According to DSE sources, the bourse incurred Tk49 crore in losses from its core operations – including transaction fees, charges from listed companies, data sales, licensing fees, and training academy income.
However, its non-operating income – from interest on fixed deposit receipts (FDRs) and bond investments of around Tk100 crore, plus rental income exceeding Tk10 crore – surged significantly, helping the DSE post a profit of approximately Tk33 crore, the sources added.
Meanwhile, a year-on-year comparison of the financials showed that the net profitability of DSE eroded by around 46% in FY25 or almost halved from Tk61.3 crore in FY24.
Last week, the board of the DSE approved its 2024-25 financials, which reported an earnings per share (EPS) of Tk0.18, and recommended a cash dividend of less than 2% for its shareholders.
Several directors and officials attributed the DSE's losses primarily to capital market volatility over the year, driven by political instability and economic factors following the regime change in August 2024.
A director at the DSE board, on condition of anonymity, told TBS, "Due to the change in the political regime and shifts in regulatory authorities, the country's capital market passed a volatile year, and turnover remained very limited. As a result, the DSE's main earnings from share transaction fees declined significantly."
"Despite the blow to its operating income, DSE's non-operating income — mostly driven by FDRs — increased significantly to Tk100 crore, which was Tk77 crore in FY24. Largely, riding on its non-operating income, the bourse has managed to post a profit in FY25, although it had declined substantially compared to the previous year," he said.
The latest annual financials for FY25 of the DSE are yet to be published publicly.
According to directors, the DSE throughout FY25 managed to earn around Tk100 crore as revenue, which is around a 20% decline from Tk127 crore in the previous fiscal year.
With bearing its operational expenses and depreciation, and amortisation, its operating loss stood at around Tk50 crore, they said.
Its last annual report for FY24 showed that it had incurred a loss of Tk20.51 crore in its operational activities or core businesses. But it reported a profit of Tk61.3 crore, which was also driven by its non-operating income – FDRs.

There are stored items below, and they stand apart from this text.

r2SCAN gives the samarium manganese gallium sulfide Sm₃MnGaS₇ [P6₃, hexagonal] (at T = 600 K) a median mean free path Λ of thermal energy carriers of 22 nm, a median group velocity v_g of the heat carriers of 2.4 km s⁻¹ and a median lifetime of heat-carrying phonons of 7.1 ps.
r2SCAN gives AlCuSeTe [I2₁2₁2₁, orthorhombic] (at T = 300 K) a median mean free path Λ of thermal energy carriers of 120 nm, a median group velocity v_g of the heat carriers of 2.2 km s⁻¹ and a median lifetime of heat-carrying phonons of 47 ps.
HSE06+SOC predicts that conduction electrons in indium aluminum antimonide InAlSb₂ [I4̄2d, tetragonal] has a largest ratio of power factor to scattering time at 300 K of 15 ×10¹⁰ W/(m K² s), a largest ratio of power factor to scattering time at 600 K of 53 ×10¹⁰ W/(m K² s) and a largest ratio of power factor to scattering time at 900 K of 99 ×10¹⁰ W/(m K² s).
r2SCAN+SOC gives electrons in Ca2Ga2O5 [Ima2] a Seebeck coefficient at 300 K and a carrier concentration of 1e+18 cm⁻³ of -352 μV K⁻¹, a Seebeck coefficient at 300 K and a carrier concentration of 1e+19 cm⁻³ of -168 μV K⁻¹ and a Seebeck coefficient at 300 K and a carrier concentration of 1e+20 cm⁻³ of -48 μV K⁻¹.
r2SCAN+rVV10 predicts that NiSe₃Si [C2/m, monoclinic] (at T = 300 K) has a lattice thermal conductivity (k_L) of 9.4 W/m-K, an isotope-pure lattice thermal conductivity (LTC) of 10 W/m-K, a κ_ph with boundary scattering for 100 nm grains of 6.3 W/m-K, a lattice thermal diffusivity of 5.7 mm²/s, a C_V/V of 1.64 MJ/(m³ K) and a heat-capacity-weighted anharmonic phonon linewidth as a percentage of frequency of 0.81.
r2SCAN gives the rubidium potassium zinc fluoride RbK₂Zn₂F₇ [I4/mmm, tetragonal] (remark: without LO-TO splitting) a maximum zone-center phonon frequency (no LO-TO splitting) of 405 cm^-1.
r2SCAN+U predicts that the barium titanium tantalum oxide Ba₃Ti₂TaO₉ [P3̄m1, trigonal] has an electronic density of states N(E_F) with SO coupling of 0.14 per eV per atom.
r2SCAN predicts that the scandium gallium aluminum oxide ScGa₂AlO₆ [C2/c, monoclinic] (at T = 600 K) has a lattice thermal conductivity κ_L of an individual 100 nm crystallite along the a axis of 3.4 W/m-K, a single-grain lattice thermal conductivity κ_l (b axis, 100 nm grain) of 3.8 W/m-K and a lattice thermal conductivity κ_L of an individual 100 nm crystallite along the c axis of 5.3 W/m-K.
r2SCAN gives cesium lead trifluoride (CsPbF₃) [R3c, rhombohedral] (remark: signs depend on the cell's orientation) a piezoelectric coefficient e15 of 0.34 C/m2, a piezoelectric coefficient e22 of 0.61 C/m2, a piezoelectric coefficient e31 of 0.59 C/m2 and a piezoelectric coefficient e33 of 0.05 C/m2.
r2SCAN+rVV10 predicts that GaGeSb [P3̄m1, trigonal] has a √⟨u²⟩ per Cartesian component for Ga at 0 K of 0.046 Å, a √⟨u²⟩ per Cartesian component for Ge at 0 K of 0.044 Å and a √⟨u²⟩ per Cartesian component for Sb at 0 K of 0.040 Å.
r2SCAN+U predicts that As₂F₁₂MnO₄S₂ [Fdd2, orthorhombic] (remark: without LO-TO splitting) has a maximum zone-center phonon frequency (no LO-TO splitting) of 1347 cm^-1.
r2SCAN predicts that BrHN₂Sr₄ [R3̄m, rhombohedral] has a √⟨u_c²⟩ of Br at 298 K of 0.103 Å and a u_rms,⊥c(Br, 298 K) of 0.111 Å.
r2SCAN predicts that Li4SnS4 [Pnma] has a frequency of the strongest IR mode of 365 cm^-1, a band strength A of the most intense IR absorption of 454 km/mol, a combined IR intensity of all vibrational modes of 3455 km/mol and a highest polar LO phonon frequency of 475 cm^-1.
HSE06+SOC predicts that the calcium gallium phosphide Ca₃Ga₂P₄ [C2/c, monoclinic] has a Seebeck coefficient at zero doping and T = 900 K of 416 μV K⁻¹.
r2SCAN predicts that Hf3ZrO8 [P1] has a SOC-corrected cohesive energy of 7.63 eV/atom.
r2SCAN+rVV10 predicts that ClPrTe [P4/nmm, tetragonal] has a phonon cutoff frequency of 270 cm^-1, an average phonon frequency ⟨ω⟩ of 132 cm^-1, a θ_D (from mean phonon frequency) of 253 K, a largest phonon band gap of 0 cm^-1, a ZPE of 24.6 meV per atom and a c_v at 298 K of 0.237 J/(g K).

We ran DD-r2SCANH on triclinic UBa2Na2O2S4 (P-1) (uniaxial strain ε = +1.2% along [001]) and found that its calculated smallest direct gap is 3.354 eV.
When tetragonal Ni4La2P3 (I-4m2) is calculated with MACE-MPA-0 (machine-learned potential), the lowest optical phonon at the zone centre (negative if imaginary) is 71.67 cm⁻¹.
When rhombohedral ZnPd2MnSc4 (R-3m) is calculated with r2SCAN+rVV10, the volume is 17 Å³/atom.
We ran DFT (r2SCAN) on tetragonal Ga2Se2Te (I4_1md) (+0.75% biaxial strain parallel to (001)) and found that its volume is 29 Å³/atom. Experimentally, unstrained Ga2Se2Te (I41md) has a volume of 28.26 Å³/atom (diffraction).
When orthorhombic AlYGeO5 (Pbam) (+4.5% equibiaxial strain in (010), other strain components zero) is calculated with vdW-DF2, the calculated smallest direct gap is 3.533 eV.
When tetragonal PtCr2WC (P4/mmm) (+1% biaxial strain parallel to (001)) is calculated with SevenNet-l3i5 (machine-learned potential), the volume is 13 Å³/atom.
We ran DFT (PBEsol) on hexagonal LuKTe2 (P6_3/mmc) and found that its mean electron mass is 0.42 m_e.
When monoclinic InB2NSb2 (Cm) is calculated with DFT (r2SCAN), the mean distance from the B site to its first shell of neighbours is 1.542 Å.
When orthorhombic B4Al3Sb4As3 (Imm2) is calculated with PET-OMat-S (machine-learned potential), the shear modulus (Hill average) is 36.86 GPa, the Young's modulus (Hill average) is 95.39 GPa, the Poisson's ratio (Hill average) is 0.294, the Vickers hardness (empirical estimate) is 5.565 GPa, the longitudinal speed of sound in a polycrystal is 5.139 km/s and the transverse speed of sound in a polycrystal is 2.776 km/s.
When tetragonal Ru2V2Ti2TaZr (P-4m2) is calculated with DFT (PBEsol), the density of states within about 0.4 eV of the Fermi level is 1.137 states/eV per atom and the largest spin moment on one atom is 1.088 μB.
We ran hybrid DFT (HSE06) on tetragonal InPd2Ta (P4/mmm) (fixed ZrPd2In cell) and found that its bulk modulus is 107 GPa.
When tetragonal V2TaGe2 (P4/mbm) (uniaxial strain ε = +1% along [100]) is calculated with MACE-MPA-0 (machine-learned potential), the energy relative to the unstrained cell is 1.098 meV/atom and the uniaxial stress, positive in tension is 2.344 GPa.
We ran DFT (r2SCAN) on LaMnPtGe2 (I-4m2) (-3% biaxial strain in the (001) plane) and found that its volume is 19 Å³/atom.
When trigonal RhSrO6Br (P312) is calculated with DFT (r2SCAN), the elastic constant C13 is 54.95 GPa, the elastic constant C33 is 124.7 GPa, the elastic constant C44 is 44.28 GPa, the Poisson's ratio (Hill average) is 0.295, the longitudinal speed of sound in a polycrystal is 5.880 km/s and the transverse speed of sound in a polycrystal is 3.169 km/s.
When CaVNO2 (I4/mcm) is calculated with DFT (r2SCAN), the volume is 11 Å³/atom.
We ran DFT (r2SCAN) on triclinic Al5IrCoTa (P1) and found that its density is 8.176 g/cm³, its mean distance to the nearest neighbour is 2.524 Å, its lattice constant a is 5.332 Å, its lattice constant b is 8.047 Å and its lattice constant c is 8.283 Å.
When Nb5WMo4 (P4/mmm) is calculated with hybrid DFT (HSE06), the calculated band gap is 0.0 eV.
We ran GAM on ScCsMo2O8 (P-3m1) and found that its volume is 21 Å³/atom.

The report showed that at the end of June 2024, it had Tk832 crore investment in FRDs and bonds.
The highest FRDs are kept in Mercantile Bank, worth Tk139.24 crore or 16.73% of its total FRDs, and Tk91 crore in United Commercial Bank, Tk85 crore in BRAC Bank and Tk82 crore in The Premier Bank.
It has also invested as FDRs in four banks, which are in the process of merger – Tk38 crore in Exim Bank, Tk18 crore in Union Bank, Tk10 crore in Global Islami Bank and Tk4 crore in Social Islami Bank.
The paid-up capital of the DSE is Tk1,803 crore divided by 180.38 crore shares, according to its financial statements.
Currently, the shareholders of the DSE include brokerage houses and its strategic partners – the Shenzhen Stock Exchange (SZSE) and the Shanghai Stock Exchange (SSE) – which together form a joint consortium.
At present, around 250 brokers of the DSE own a 40% stake, the Chinese consortium holds 25%, and the remaining 35% remains in a block that must be sold through an initial public offering (IPO), which is yet to take place.
The available data of the DSE showed, the recommended dividend below 2% for FY25 is the lowest since the 2016-17 fiscal year; in that year, it had paid a 10% cash dividend to its shareholders.
Since then, gradually, the dividend payout has been declining. In FY22, it had paid 6% cash dividend, 4% in FY23, and lastly 3.3% in FY24.
Capital market situation
In FY25, the capital market experienced significant volatility. The previous Awami League government was ousted by a mass uprising in August 2024.
Right after the government's fall, the capital market saw a significant uptick, with increasing participation from both local and foreign investors. However, over the course of the year, the market experienced fluctuations due to various factors, including political issues and capital market policy-related issues.
According to DSE data, from 1 July 2024 to 30 June 2025, stocks were traded on 235 days, and turnover stood at Tk1.11 lakh crore, down 26% from the previous year.
The average daily turnover at the DSE was Tk472 crore, and the DSEX, the benchmark index of the DSE, fell by 490 points to close at 4,838 points, despite beginning FY25 at 5,328 points.
In FY25, the highest turnover was Tk2,010 crore on 11 August, and the lowest turnover was Tk159 crore on 24 July.
In the first half of FY24, average turnover was Tk559 crore and in the last half, average turnover was Tk384 crore, the DSE data showed.